Many penal experts say two years should be the limit for solitary confinement. It may be that the department is seeking to reduce the time that inmates who are participating in the program spend in the SHU due to legal concerns associated with long-term isolation.

The new policy refers to refraining from "criminal gang behavior" as a prerequisite to reentering the mainstream prison population. This is a move toward the national norm within penitentiaries, in which isolation is restricted to those who have committed criminal offenses, as opposed to the loosely defined "gang affiliation" that has landed many inmates in California SHUs. Out of 3,100 inmates in isolation units, 2,000 have been labeled as gang "associates." The department says it will do a case-by-case review of these so-designated prisoners, in consideration for transfer to less isolated units.

The new criteria may prevent inmates like Ernesto Lira from winding up in isolation. As reported by Montgomery last year, Lira was serving a sentence for drug possession in a low-security prison when he was sent to Pelican Bay for an “indeterminate” term because authorities contended he was an associate of a violent Latino group known as Nuestra Raza. Lira was never accused of doing anything tangible for the group, and the key piece of evidence against him was a drawing found in his locker that allegedly contained gang symbols. He eventually won a judgment in U.S. District Court against the Department of Corrections and Rehabilitation, in part for psychological damage he suffered while locked in isolation.

Paragraph 3

The Step Down Program requires that an "Institutional Classification Committee" (ICC) evaluate a prisoner's progress every 180 days in the first three years of the program in order to make a determination as to whether the prisoner can advance to the next step. Prisoner rights advocates have long argued these committees are rubber stamps for prison authorities and that prisoners do not receive a legitimate review.

So a big question for prisoner advocates around the new policy is whether these committees will be redirected to consider more information favorable to a prisoner's case.

• TASK DIRECTIONS:
List every word or phrase that stands in quotation marks in the page excerpt on California's isolation units, in order of appearance.

• THE DATA:
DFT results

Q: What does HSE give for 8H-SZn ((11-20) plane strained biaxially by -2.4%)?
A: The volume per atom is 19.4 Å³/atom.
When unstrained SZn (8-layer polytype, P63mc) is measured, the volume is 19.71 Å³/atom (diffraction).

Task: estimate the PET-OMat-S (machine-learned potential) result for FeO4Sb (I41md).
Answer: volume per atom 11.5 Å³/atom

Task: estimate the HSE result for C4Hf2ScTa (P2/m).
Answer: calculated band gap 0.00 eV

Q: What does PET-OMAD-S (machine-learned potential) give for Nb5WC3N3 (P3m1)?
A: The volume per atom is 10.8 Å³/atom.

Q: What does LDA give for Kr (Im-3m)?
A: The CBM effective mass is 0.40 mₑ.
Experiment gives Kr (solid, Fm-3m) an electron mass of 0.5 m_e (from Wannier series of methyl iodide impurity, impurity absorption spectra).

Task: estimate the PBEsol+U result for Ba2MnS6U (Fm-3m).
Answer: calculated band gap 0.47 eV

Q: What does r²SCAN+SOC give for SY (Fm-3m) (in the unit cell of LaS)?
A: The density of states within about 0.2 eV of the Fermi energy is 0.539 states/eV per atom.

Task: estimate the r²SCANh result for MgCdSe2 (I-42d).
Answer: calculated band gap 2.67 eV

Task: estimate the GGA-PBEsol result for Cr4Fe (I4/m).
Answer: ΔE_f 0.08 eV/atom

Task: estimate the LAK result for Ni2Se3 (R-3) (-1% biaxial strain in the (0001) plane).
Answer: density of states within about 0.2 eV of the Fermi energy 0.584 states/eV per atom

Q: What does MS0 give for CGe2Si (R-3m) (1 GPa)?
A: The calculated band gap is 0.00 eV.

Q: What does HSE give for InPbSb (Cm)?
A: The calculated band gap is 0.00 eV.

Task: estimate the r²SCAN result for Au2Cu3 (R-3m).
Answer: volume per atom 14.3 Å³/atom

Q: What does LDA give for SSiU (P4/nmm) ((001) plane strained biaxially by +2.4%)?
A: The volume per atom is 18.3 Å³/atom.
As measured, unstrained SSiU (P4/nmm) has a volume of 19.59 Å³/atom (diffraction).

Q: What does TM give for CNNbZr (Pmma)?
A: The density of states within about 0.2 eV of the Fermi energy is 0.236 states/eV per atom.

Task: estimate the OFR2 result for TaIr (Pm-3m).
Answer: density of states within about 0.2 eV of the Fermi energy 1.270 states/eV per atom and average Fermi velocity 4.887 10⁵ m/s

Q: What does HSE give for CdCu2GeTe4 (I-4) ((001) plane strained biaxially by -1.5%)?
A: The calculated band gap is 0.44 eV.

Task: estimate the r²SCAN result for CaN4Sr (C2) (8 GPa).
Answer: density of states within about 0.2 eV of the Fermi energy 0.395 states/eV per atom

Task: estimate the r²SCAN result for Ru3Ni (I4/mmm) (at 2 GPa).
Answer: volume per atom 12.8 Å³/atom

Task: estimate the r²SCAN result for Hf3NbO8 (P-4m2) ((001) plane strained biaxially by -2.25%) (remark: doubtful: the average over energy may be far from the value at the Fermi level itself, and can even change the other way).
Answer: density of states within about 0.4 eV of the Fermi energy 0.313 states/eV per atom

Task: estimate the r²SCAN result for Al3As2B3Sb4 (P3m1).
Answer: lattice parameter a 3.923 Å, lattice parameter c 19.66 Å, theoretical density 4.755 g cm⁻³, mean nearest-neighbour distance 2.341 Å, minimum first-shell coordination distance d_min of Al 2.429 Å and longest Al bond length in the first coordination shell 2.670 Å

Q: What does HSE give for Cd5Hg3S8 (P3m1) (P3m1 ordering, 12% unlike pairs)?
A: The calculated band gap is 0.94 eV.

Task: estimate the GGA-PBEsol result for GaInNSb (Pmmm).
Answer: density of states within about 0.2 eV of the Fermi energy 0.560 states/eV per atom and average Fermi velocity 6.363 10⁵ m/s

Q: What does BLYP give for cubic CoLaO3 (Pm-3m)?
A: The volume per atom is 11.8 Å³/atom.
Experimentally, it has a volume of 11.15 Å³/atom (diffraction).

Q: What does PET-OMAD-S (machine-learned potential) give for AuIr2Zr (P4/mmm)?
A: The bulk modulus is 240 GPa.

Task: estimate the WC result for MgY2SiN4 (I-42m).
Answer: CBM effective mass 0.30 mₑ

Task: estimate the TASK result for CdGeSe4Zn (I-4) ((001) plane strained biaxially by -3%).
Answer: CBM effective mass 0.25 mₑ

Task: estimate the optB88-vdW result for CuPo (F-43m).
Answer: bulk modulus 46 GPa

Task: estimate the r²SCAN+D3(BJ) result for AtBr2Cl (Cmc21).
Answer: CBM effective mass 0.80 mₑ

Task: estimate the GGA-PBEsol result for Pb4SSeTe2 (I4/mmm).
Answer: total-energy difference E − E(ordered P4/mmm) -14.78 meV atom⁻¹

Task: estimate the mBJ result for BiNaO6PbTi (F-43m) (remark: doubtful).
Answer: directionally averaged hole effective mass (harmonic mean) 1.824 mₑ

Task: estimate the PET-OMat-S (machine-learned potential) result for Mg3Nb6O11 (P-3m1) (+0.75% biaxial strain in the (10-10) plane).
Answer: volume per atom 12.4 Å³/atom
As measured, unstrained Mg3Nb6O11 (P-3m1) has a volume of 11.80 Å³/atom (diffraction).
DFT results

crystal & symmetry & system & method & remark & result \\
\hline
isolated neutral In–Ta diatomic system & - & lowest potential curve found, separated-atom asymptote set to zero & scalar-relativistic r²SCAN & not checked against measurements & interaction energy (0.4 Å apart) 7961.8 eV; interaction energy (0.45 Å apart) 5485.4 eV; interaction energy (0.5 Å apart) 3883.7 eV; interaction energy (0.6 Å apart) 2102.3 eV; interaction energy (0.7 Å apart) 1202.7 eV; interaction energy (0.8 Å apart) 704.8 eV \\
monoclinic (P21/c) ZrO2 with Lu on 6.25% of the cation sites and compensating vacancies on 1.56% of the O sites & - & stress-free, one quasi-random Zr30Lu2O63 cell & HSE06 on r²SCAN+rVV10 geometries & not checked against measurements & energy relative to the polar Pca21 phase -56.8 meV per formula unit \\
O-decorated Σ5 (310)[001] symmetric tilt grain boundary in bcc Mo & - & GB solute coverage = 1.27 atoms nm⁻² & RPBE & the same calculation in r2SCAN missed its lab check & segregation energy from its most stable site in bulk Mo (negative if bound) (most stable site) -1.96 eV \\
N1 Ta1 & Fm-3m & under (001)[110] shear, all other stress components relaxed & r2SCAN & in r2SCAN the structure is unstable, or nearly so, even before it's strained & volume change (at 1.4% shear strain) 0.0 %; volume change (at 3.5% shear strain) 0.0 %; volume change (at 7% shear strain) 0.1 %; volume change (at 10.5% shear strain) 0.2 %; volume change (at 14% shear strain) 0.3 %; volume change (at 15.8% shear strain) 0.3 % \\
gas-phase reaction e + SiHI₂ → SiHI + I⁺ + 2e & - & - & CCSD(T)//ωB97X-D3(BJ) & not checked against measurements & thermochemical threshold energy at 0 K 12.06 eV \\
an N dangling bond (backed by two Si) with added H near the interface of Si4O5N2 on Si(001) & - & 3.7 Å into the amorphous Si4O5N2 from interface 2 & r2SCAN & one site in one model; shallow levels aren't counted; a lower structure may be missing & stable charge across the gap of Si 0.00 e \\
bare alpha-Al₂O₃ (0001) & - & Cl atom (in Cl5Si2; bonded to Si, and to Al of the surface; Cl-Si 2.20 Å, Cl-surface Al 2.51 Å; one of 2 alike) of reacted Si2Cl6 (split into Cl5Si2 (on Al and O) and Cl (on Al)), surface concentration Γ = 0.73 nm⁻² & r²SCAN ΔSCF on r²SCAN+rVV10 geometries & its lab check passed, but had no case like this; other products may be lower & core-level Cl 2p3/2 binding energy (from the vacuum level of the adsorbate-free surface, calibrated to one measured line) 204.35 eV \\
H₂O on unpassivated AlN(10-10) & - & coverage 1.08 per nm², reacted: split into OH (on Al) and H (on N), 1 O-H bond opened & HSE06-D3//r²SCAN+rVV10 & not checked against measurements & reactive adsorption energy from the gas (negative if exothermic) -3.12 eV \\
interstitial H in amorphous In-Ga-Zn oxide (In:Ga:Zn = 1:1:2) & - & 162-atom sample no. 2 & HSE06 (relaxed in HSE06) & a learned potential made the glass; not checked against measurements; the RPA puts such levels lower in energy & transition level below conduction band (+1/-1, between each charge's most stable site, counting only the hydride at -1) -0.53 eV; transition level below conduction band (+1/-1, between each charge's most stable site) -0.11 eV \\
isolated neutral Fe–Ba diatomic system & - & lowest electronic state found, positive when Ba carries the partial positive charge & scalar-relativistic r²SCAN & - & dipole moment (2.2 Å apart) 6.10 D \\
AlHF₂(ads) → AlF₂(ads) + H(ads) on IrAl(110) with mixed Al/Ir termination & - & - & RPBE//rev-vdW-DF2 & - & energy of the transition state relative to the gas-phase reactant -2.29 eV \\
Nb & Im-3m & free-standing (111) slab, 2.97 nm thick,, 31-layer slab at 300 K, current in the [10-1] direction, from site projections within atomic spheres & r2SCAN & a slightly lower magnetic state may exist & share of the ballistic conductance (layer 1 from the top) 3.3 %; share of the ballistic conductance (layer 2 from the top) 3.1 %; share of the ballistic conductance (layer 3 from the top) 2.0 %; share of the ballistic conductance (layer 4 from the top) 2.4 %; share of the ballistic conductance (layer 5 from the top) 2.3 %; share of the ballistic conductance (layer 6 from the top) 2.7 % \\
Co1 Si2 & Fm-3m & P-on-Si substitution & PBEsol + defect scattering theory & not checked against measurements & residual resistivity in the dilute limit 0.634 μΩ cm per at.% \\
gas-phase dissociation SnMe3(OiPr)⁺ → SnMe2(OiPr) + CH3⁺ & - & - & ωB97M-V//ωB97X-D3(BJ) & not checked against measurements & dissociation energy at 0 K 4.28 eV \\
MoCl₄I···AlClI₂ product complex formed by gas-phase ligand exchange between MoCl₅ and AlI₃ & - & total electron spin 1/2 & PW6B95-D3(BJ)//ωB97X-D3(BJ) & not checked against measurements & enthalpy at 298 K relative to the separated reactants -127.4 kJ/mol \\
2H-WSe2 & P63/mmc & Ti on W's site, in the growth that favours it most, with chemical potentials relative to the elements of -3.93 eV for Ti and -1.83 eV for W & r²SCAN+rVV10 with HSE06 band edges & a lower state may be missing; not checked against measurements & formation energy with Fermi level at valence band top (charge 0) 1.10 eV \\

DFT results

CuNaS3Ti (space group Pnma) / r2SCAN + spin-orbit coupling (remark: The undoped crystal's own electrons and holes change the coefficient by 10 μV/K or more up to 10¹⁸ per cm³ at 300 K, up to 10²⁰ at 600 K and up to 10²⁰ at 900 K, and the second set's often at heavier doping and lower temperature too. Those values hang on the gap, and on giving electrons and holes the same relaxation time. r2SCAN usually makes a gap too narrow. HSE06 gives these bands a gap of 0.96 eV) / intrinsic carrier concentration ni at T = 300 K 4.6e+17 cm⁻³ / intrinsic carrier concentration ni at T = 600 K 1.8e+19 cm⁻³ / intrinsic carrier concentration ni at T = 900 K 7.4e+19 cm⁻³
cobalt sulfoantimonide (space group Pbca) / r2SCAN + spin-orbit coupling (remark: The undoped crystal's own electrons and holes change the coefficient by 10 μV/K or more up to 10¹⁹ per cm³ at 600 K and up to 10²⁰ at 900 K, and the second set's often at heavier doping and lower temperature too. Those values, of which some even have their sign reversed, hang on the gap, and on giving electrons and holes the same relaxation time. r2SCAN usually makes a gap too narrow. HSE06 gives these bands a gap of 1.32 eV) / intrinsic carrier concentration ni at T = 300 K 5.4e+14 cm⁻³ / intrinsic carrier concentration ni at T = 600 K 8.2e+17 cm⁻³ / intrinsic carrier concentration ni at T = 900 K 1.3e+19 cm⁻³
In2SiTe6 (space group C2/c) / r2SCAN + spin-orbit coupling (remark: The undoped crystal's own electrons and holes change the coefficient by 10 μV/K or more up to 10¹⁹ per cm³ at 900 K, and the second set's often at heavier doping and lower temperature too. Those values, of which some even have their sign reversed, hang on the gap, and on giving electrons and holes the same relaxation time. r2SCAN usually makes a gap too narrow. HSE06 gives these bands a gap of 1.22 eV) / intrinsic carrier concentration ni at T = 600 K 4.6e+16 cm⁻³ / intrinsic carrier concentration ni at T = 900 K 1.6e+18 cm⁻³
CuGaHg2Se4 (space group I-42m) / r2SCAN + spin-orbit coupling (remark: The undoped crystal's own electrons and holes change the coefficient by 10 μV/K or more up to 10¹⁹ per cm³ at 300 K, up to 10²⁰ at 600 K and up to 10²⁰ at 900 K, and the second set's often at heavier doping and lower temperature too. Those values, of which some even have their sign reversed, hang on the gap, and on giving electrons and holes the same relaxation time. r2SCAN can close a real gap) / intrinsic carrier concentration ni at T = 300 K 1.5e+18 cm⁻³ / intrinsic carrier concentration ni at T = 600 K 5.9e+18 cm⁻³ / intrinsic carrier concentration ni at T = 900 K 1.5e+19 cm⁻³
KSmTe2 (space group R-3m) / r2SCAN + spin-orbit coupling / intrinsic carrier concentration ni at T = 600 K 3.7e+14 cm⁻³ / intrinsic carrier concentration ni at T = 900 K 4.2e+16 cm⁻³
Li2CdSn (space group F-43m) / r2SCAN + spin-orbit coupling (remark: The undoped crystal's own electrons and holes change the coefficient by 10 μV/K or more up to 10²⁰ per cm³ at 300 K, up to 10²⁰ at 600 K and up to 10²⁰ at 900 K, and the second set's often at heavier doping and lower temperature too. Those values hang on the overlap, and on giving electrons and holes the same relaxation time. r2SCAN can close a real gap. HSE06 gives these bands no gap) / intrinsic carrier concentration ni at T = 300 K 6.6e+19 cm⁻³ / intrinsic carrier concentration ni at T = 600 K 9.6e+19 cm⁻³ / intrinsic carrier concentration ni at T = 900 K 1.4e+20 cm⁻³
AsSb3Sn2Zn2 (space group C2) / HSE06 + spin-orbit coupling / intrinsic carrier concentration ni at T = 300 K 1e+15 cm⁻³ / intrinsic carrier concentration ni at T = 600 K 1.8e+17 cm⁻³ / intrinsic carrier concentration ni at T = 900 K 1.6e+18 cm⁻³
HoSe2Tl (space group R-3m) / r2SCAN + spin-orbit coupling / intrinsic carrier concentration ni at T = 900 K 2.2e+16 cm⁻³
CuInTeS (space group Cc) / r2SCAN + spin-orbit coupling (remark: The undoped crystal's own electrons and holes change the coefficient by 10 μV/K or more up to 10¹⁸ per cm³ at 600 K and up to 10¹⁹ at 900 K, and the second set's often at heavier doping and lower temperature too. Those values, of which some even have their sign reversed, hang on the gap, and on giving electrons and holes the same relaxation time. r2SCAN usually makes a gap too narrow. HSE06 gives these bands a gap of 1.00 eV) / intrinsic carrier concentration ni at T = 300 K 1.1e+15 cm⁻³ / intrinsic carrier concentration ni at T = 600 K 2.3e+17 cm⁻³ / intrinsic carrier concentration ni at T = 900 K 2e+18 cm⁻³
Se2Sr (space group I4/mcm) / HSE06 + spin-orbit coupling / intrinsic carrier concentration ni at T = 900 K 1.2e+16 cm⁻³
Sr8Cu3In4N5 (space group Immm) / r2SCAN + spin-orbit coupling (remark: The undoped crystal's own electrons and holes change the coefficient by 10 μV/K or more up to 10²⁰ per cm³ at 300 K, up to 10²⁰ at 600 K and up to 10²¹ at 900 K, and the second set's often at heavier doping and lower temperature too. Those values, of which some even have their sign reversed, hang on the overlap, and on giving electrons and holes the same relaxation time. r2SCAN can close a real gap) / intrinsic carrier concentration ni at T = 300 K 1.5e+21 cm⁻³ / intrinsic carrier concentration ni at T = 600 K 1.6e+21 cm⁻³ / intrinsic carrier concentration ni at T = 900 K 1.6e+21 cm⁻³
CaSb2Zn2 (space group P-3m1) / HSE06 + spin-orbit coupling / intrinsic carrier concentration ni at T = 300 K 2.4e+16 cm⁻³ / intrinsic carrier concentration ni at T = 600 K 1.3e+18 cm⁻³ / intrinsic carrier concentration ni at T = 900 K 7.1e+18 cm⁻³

• PROBLEM SOLUTION:
- criminal gang behavior
- gang affiliation
- associates
- indeterminate
- Institutional Classification Committee